## [TASK INSTRUCTIONS]
Once you have read the listing, retype all of it exactly.
Top of DATASET CONTENT
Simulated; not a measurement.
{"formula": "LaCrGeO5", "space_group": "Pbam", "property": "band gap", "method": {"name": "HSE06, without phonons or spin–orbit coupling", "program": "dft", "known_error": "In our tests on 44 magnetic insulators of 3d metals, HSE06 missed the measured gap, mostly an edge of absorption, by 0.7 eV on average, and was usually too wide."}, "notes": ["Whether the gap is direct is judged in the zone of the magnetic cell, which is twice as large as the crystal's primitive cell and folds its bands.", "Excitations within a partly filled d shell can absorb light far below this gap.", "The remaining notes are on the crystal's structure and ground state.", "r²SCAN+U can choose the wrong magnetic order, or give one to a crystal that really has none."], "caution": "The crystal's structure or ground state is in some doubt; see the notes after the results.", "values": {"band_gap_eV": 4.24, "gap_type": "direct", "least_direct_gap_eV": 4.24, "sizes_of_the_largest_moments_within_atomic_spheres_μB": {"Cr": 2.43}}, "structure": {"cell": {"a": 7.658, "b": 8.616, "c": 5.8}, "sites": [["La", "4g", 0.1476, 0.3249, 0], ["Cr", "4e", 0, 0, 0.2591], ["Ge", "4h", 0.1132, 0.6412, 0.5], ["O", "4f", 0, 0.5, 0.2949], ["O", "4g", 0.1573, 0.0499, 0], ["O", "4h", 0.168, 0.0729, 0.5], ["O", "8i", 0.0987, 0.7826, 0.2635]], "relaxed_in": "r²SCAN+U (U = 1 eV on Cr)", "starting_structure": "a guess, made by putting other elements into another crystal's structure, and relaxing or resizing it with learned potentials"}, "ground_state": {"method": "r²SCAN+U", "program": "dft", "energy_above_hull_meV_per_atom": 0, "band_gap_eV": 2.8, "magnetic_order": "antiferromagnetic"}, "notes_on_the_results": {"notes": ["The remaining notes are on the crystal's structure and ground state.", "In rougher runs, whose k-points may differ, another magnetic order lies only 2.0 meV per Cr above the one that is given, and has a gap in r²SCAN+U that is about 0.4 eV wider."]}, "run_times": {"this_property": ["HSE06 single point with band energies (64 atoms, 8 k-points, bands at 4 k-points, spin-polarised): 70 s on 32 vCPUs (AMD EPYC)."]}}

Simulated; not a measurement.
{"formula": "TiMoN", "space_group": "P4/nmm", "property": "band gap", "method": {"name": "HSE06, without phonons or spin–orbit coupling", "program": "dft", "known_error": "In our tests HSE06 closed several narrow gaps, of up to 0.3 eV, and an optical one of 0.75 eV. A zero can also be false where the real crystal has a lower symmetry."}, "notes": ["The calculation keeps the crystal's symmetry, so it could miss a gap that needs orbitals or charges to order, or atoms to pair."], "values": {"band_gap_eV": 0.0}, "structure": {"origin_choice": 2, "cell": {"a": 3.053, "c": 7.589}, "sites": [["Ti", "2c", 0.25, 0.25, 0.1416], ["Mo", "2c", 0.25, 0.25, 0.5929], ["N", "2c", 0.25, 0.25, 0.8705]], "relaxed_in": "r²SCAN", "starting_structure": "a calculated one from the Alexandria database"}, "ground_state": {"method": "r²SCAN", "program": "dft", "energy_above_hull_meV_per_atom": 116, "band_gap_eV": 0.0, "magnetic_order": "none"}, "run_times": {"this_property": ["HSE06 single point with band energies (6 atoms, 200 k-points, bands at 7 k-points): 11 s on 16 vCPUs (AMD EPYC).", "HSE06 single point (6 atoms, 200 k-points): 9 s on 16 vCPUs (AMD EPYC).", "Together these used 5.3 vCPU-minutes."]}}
Bottom of DATASET CONTENT
## [TASK ANSWER]
Simulated; not a measurement.
{"formula": "LaCrGeO5", "space_group": "Pbam", "property": "band gap", "method": {"name": "HSE06, without phonons or spin–orbit coupling", "program": "dft", "known_error": "In our tests on 44 magnetic insulators of 3d metals, HSE06 missed the measured gap, mostly an edge of absorption, by 0.7 eV on average, and was usually too wide."}, "notes": ["Whether the gap is direct is judged in the zone of the magnetic cell, which is twice as large as the crystal's primitive cell and folds its bands.", "Excitations within a partly filled d shell can absorb light far below this gap.", "The remaining notes are on the crystal's structure and ground state.", "r²SCAN+U can choose the wrong magnetic order, or give one to a crystal that really has none."], "caution": "The crystal's structure or ground state is in some doubt; see the notes after the results.", "values": {"band_gap_eV": 4.24, "gap_type": "direct", "least_direct_gap_eV": 4.24, "sizes_of_the_largest_moments_within_atomic_spheres_μB": {"Cr": 2.43}}, "structure": {"cell": {"a": 7.658, "b": 8.616, "c": 5.8}, "sites": [["La", "4g", 0.1476, 0.3249, 0], ["Cr", "4e", 0, 0, 0.2591], ["Ge", "4h", 0.1132, 0.6412, 0.5], ["O", "4f", 0, 0.5, 0.2949], ["O", "4g", 0.1573, 0.0499, 0], ["O", "4h", 0.168, 0.0729, 0.5], ["O", "8i", 0.0987, 0.7826, 0.2635]], "relaxed_in": "r²SCAN+U (U = 1 eV on Cr)", "starting_structure": "a guess, made by putting other elements into another crystal's structure, and relaxing or resizing it with learned potentials"}, "ground_state": {"method": "r²SCAN+U", "program": "dft", "energy_above_hull_meV_per_atom": 0, "band_gap_eV": 2.8, "magnetic_order": "antiferromagnetic"}, "notes_on_the_results": {"notes": ["The remaining notes are on the crystal's structure and ground state.", "In rougher runs, whose k-points may differ, another magnetic order lies only 2.0 meV per Cr above the one that is given, and has a gap in r²SCAN+U that is about 0.4 eV wider."]}, "run_times": {"this_property": ["HSE06 single point with band energies (64 atoms, 8 k-points, bands at 4 k-points, spin-polarised): 70 s on 32 vCPUs (AMD EPYC)."]}}

Simulated; not a measurement.
{"formula": "TiMoN", "space_group": "P4/nmm", "property": "band gap", "method": {"name": "HSE06, without phonons or spin–orbit coupling", "program": "dft", "known_error": "In our tests HSE06 closed several narrow gaps, of up to 0.3 eV, and an optical one of 0.75 eV. A zero can also be false where the real crystal has a lower symmetry."}, "notes": ["The calculation keeps the crystal's symmetry, so it could miss a gap that needs orbitals or charges to order, or atoms to pair."], "values": {"band_gap_eV": 0.0}, "structure": {"origin_choice": 2, "cell": {"a": 3.053, "c": 7.589}, "sites": [["Ti", "2c", 0.25, 0.25, 0.1416], ["Mo", "2c", 0.25, 0.25, 0.5929], ["N", "2c", 0.25, 0.25, 0.8705]], "relaxed_in": "r²SCAN", "starting_structure": "a calculated one from the Alexandria database"}, "ground_state": {"method": "r²SCAN", "program": "dft", "energy_above_hull_meV_per_atom": 116, "band_gap_eV": 0.0, "magnetic_order": "none"}, "run_times": {"this_property": ["HSE06 single point with band energies (6 atoms, 200 k-points, bands at 7 k-points): 11 s on 16 vCPUs (AMD EPYC).", "HSE06 single point (6 atoms, 200 k-points): 9 s on 16 vCPUs (AMD EPYC).", "Together these used 5.3 vCPU-minutes."]}}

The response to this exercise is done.